**ABOUT THIS TASK:**
According to the text on Club de Golf Chapultepec, what type of greens does the course share with Riviera Country Club?
*** Opening of TEXT PROVIDED ***
Now looking at the course, it’s one that does favor those that hit it long, it’s a “Bombers Course.” The biggest thing is its elevation, it’s just over 7,600 feet above sea level making it the highest course ever played on the PGA Tour. The last three years despite the course is lush and the ball has very little roll to it, still, the course average drive on all the holes was 303.6 yards making it the course with the highest driving average of any course on the PGA Tour. In 2018 only one course was longer Firestone and in 2017 five courses saw longer driving averages.
So we can see off the bat that the course is big for long hitters, especially since it ranks 17th in driving accuracy. One thing that is important is the fact that most players hit a lot of fairways and greens which makes you tend to think the course is not that hard. Each year the tournament is played the rough is longer making it harder to hit the green if you miss the fairway

In looking at the stats for Club de Golf Chapultepec, in 2017 the first stat that struck one is strokes gained Tee-to-Green as that stat was led by winner Dustin Johnson and five of those in the top-ten in this stat were in the top-ten of the tournament. But in 2018 that wasn’t the case, winner Phil Mickelson was ranked 12th and Justin Thomas ranked 3rd and five of the top ten were in the top-ten in this stat so it’s still important. Last year winner Dustin Johnson was 2nd behind Rory McIlroy so it’s an important element in winning this championship.
Now there is no stat in comparing how a player will do well on two different courses, but Club de Golf Chapultepec has a lot of the same characteristics of Riviera Country Club. Both courses have Kikuyu fairways and Poa Annua greens On top of that both courses have lots of stately eucalyptus trees so in looking for a winner think of players that also do well at Riviera. We talk about how important it is putting on Poa Annua greens and you can see that the two winners Dustin Johnson and Phil Mickelson won on Riviera which has Poa Annua greens, adding more to it both have won on Pebble Beach which also has Poa Annua greens. Now the difference was night and day on the greens for Johnson winning in 2017 and Mickelson winning in 2018. For Johnson in 2017 putts from ten feet and in, only one person missed more putts than Johnson. It’s hard to believe that Dustin won making only 61 putts out of 77, most of those misses coming from four and five feet, probably due to bumpy conditions. But on the other end of the spectrum, Johnson made four putts out of 7 in the 15 to 20-foot range and two out of 13 over 25 feet. One thing that Johnson did well was having 36 one-putts, which ranked T-5th.
*** Close of TEXT PROVIDED ***
*** Opening of MATERIAL SUPPLIED ***
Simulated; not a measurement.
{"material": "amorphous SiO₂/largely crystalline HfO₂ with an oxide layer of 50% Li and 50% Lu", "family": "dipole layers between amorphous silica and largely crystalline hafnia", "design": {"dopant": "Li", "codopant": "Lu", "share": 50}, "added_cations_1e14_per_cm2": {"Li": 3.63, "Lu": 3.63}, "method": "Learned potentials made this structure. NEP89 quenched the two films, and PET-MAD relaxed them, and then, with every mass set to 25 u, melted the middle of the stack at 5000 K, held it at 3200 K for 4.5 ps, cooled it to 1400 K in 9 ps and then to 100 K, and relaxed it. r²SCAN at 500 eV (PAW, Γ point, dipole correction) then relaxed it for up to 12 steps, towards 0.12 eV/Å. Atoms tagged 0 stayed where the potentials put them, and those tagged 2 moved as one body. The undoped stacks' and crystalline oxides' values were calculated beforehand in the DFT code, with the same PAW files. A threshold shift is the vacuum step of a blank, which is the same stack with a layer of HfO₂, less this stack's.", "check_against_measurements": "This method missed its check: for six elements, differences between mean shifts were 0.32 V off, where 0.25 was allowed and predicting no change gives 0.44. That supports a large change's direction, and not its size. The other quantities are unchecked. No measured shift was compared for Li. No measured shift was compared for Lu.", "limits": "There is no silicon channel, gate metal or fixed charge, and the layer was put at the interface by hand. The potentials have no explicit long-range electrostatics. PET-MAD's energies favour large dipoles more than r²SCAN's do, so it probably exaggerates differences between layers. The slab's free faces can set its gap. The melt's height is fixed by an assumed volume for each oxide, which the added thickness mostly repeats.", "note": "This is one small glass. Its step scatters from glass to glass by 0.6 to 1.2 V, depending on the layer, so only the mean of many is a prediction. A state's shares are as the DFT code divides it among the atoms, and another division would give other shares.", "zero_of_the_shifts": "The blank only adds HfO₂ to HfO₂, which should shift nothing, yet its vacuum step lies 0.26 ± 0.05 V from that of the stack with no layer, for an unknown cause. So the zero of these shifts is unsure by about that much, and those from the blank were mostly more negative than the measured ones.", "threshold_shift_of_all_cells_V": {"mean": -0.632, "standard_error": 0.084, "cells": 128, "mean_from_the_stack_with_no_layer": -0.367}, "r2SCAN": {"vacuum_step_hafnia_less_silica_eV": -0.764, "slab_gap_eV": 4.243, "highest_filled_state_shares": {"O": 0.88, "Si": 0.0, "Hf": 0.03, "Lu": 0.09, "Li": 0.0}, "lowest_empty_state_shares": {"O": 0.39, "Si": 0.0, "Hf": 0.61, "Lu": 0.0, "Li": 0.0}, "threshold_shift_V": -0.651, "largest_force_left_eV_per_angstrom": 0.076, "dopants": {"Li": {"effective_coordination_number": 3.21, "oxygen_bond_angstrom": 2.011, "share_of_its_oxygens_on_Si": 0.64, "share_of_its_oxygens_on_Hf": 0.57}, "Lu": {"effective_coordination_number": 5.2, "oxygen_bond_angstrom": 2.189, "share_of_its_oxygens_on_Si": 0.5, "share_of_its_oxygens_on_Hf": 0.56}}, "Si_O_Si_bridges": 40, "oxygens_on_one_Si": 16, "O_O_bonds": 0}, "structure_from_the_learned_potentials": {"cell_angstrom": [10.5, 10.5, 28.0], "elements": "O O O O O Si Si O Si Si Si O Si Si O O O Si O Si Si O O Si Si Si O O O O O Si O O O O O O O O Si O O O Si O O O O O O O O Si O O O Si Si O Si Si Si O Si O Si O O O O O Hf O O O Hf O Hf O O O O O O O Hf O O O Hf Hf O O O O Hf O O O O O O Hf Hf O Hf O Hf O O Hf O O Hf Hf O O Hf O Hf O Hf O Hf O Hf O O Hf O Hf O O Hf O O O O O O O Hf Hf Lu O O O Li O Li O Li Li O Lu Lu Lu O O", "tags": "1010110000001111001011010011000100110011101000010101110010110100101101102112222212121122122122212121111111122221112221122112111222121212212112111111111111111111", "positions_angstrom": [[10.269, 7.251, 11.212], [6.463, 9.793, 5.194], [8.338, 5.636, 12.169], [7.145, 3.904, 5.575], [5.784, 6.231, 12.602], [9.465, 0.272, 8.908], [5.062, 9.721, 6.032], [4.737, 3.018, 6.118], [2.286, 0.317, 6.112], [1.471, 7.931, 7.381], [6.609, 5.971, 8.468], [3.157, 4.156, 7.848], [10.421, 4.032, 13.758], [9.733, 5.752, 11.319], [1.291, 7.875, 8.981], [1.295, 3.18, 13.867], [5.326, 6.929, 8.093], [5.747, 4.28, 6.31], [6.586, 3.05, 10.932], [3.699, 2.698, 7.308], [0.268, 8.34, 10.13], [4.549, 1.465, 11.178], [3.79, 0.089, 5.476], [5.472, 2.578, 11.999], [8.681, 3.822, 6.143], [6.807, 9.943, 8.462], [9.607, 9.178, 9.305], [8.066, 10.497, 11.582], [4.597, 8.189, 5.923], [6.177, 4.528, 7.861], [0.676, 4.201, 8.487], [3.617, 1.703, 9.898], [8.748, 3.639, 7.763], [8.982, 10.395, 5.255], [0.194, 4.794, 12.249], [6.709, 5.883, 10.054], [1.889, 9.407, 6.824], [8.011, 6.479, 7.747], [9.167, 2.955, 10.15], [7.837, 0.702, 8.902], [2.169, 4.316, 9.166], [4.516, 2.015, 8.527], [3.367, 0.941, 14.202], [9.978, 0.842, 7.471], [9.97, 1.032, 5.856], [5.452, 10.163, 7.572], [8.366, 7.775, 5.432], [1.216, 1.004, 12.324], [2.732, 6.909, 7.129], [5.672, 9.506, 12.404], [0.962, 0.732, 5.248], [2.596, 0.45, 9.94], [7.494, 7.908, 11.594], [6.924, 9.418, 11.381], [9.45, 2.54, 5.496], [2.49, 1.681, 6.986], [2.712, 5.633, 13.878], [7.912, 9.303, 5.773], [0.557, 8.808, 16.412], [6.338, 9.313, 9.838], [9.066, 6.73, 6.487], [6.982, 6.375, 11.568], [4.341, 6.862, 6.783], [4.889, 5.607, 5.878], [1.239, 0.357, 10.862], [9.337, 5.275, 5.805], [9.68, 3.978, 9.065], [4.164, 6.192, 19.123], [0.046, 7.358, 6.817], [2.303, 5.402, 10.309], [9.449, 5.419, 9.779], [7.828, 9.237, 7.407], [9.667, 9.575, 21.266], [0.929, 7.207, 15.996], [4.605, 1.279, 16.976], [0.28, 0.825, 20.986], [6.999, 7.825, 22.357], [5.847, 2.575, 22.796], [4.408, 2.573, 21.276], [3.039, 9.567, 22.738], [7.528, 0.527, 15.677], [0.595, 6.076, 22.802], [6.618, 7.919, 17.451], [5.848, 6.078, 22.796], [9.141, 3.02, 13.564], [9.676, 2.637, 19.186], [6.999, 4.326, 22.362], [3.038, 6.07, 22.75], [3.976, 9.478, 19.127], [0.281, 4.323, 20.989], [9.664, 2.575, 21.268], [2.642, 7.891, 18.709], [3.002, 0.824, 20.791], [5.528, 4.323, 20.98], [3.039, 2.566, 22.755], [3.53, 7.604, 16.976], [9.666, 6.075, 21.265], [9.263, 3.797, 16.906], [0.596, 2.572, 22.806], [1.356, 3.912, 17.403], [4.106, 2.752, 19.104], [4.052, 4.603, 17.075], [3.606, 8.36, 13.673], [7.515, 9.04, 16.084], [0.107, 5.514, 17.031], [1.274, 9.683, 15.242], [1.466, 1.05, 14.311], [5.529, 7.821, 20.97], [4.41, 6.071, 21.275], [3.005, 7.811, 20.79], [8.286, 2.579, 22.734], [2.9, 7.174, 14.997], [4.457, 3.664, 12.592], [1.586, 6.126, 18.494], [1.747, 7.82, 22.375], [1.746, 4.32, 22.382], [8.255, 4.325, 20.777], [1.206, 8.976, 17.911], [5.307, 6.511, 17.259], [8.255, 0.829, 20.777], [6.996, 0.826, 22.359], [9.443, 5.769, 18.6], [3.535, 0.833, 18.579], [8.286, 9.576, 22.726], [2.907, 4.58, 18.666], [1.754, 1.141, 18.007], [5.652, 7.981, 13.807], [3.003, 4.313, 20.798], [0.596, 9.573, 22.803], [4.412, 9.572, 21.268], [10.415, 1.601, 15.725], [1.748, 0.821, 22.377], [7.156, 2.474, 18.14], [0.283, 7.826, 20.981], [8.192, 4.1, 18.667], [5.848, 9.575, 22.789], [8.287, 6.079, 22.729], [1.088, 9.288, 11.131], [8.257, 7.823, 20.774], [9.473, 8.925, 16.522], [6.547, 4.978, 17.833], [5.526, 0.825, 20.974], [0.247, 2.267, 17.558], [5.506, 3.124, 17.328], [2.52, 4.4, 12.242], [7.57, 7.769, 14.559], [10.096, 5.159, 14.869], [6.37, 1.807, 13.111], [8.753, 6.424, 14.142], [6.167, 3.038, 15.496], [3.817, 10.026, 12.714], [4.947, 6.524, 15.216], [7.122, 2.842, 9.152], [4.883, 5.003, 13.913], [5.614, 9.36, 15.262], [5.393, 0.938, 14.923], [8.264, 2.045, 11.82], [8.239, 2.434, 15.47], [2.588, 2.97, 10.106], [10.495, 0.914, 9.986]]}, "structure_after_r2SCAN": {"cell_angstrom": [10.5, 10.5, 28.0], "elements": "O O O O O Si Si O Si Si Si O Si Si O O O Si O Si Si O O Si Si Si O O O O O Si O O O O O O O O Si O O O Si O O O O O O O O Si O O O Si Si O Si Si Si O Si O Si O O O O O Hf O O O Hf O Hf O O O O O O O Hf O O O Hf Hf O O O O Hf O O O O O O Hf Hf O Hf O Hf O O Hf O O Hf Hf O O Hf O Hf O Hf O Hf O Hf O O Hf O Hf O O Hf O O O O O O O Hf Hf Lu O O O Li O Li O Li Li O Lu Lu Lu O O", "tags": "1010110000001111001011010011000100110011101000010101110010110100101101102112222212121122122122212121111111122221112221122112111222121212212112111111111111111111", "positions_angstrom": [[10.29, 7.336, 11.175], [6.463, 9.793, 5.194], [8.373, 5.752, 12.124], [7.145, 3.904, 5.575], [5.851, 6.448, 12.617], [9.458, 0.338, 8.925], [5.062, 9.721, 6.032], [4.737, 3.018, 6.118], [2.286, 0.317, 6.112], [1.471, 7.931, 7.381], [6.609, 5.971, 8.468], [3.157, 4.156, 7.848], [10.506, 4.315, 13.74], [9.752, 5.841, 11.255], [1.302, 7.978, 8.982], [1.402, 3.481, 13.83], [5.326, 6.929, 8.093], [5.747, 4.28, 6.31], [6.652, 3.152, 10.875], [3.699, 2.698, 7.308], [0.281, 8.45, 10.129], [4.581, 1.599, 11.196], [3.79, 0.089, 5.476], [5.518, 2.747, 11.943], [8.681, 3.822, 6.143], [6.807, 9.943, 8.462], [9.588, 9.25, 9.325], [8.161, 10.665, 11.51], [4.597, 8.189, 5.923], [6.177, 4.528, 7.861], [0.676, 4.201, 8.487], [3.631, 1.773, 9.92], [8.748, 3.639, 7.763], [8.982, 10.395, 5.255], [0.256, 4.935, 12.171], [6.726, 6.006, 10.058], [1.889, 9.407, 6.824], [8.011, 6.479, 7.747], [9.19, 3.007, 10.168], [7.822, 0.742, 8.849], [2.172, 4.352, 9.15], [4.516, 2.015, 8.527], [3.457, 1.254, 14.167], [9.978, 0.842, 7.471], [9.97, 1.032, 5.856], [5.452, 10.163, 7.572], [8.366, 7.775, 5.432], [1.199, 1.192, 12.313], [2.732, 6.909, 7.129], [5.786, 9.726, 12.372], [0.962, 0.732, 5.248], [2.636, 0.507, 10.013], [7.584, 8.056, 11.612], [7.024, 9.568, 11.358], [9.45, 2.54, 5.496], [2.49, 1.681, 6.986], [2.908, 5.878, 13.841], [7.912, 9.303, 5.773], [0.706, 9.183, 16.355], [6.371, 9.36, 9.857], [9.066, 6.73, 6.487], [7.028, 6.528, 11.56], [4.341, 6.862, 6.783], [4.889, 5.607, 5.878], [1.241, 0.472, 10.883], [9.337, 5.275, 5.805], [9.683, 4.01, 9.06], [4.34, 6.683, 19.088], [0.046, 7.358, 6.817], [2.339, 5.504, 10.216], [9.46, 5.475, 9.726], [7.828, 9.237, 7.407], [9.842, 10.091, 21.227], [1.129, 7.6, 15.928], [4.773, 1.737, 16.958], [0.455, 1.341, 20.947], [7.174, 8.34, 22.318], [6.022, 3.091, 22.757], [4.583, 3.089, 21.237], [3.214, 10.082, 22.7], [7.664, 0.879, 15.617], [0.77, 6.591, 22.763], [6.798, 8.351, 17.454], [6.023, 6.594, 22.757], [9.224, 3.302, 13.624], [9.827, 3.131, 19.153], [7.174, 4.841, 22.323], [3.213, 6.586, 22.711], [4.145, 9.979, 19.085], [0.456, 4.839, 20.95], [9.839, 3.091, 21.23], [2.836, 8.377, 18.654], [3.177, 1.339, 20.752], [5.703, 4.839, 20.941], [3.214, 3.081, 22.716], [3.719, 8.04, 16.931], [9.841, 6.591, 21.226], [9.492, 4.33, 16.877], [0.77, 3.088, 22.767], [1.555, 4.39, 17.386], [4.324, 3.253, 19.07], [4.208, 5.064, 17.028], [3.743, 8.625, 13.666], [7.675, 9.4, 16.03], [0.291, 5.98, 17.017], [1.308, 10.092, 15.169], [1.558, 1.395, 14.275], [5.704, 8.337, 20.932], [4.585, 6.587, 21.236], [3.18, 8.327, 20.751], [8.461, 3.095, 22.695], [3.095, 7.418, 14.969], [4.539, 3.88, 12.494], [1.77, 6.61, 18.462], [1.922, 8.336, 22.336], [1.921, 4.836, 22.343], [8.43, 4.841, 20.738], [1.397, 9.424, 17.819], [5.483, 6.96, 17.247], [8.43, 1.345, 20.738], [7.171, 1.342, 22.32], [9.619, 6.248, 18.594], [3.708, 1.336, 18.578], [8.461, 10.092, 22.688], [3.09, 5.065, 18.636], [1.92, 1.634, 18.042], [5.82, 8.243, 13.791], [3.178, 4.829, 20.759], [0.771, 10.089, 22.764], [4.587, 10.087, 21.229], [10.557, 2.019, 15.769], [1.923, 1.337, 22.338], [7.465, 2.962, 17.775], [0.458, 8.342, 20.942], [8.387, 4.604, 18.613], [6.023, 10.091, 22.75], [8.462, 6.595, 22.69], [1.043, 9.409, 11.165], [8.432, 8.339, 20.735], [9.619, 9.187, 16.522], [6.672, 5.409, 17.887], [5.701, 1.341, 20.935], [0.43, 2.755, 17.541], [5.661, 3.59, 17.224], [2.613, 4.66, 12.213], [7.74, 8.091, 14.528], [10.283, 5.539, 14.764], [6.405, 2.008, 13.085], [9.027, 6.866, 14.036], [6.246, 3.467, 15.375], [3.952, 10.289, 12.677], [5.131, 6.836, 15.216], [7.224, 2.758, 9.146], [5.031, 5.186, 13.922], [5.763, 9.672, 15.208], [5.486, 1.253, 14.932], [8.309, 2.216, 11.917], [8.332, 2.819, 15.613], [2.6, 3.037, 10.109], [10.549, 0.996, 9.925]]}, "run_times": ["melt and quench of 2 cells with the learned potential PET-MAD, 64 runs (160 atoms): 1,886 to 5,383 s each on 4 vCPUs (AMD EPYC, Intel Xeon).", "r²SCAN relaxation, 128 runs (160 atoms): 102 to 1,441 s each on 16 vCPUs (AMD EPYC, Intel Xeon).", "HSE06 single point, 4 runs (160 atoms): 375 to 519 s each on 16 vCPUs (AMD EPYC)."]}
*** Close of MATERIAL SUPPLIED ***
*** Opening of MATERIAL SUPPLIED ***
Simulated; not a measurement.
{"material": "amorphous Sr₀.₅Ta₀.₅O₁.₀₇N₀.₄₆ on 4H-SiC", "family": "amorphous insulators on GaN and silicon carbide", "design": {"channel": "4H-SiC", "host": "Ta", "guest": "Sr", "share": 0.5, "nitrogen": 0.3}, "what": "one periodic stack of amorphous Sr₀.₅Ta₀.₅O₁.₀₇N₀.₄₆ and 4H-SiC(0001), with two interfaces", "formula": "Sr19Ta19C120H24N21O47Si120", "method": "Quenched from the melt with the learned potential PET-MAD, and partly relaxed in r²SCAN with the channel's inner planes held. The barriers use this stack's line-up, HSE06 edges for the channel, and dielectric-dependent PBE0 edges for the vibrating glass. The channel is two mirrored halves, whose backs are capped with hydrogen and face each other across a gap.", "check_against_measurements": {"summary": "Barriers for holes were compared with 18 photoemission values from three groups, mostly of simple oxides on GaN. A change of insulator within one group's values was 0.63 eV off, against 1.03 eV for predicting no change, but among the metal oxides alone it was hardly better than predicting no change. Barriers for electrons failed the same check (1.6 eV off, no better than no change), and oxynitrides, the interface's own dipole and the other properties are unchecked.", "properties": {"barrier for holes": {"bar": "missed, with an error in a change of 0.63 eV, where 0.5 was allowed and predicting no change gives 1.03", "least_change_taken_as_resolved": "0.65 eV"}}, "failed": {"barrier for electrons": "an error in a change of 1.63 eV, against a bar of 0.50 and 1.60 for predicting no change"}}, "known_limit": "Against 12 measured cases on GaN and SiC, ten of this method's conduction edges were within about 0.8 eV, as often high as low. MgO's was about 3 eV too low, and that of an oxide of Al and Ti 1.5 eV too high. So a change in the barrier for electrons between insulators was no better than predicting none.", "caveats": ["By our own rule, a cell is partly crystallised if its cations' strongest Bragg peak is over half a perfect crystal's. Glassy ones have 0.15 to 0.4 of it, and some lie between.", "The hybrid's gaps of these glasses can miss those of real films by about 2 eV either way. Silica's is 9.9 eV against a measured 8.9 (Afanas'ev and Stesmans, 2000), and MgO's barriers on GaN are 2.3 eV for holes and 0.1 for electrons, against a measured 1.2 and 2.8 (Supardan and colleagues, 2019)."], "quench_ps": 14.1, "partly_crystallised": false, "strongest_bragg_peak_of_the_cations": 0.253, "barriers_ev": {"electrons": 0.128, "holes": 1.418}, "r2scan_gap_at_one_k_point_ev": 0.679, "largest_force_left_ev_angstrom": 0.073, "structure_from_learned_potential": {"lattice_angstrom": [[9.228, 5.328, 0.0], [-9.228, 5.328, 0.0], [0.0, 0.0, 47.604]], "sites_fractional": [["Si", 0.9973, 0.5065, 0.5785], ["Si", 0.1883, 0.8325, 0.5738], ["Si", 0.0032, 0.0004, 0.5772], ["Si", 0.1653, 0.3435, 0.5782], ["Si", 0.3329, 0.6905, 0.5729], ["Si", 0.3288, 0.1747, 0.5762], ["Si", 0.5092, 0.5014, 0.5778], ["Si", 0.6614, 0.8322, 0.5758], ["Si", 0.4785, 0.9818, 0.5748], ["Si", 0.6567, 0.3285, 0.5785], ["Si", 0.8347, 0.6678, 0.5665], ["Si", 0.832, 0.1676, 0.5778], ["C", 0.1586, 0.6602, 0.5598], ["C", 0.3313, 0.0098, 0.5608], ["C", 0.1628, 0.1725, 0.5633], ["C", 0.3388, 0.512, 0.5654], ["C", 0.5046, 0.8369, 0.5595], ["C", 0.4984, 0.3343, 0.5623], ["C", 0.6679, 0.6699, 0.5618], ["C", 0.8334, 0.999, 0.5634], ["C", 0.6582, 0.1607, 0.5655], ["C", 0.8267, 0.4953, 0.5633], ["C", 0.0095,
*** Close of MATERIAL SUPPLIED ***
**EXERCISE OUTPUT:**
Poa Annua greens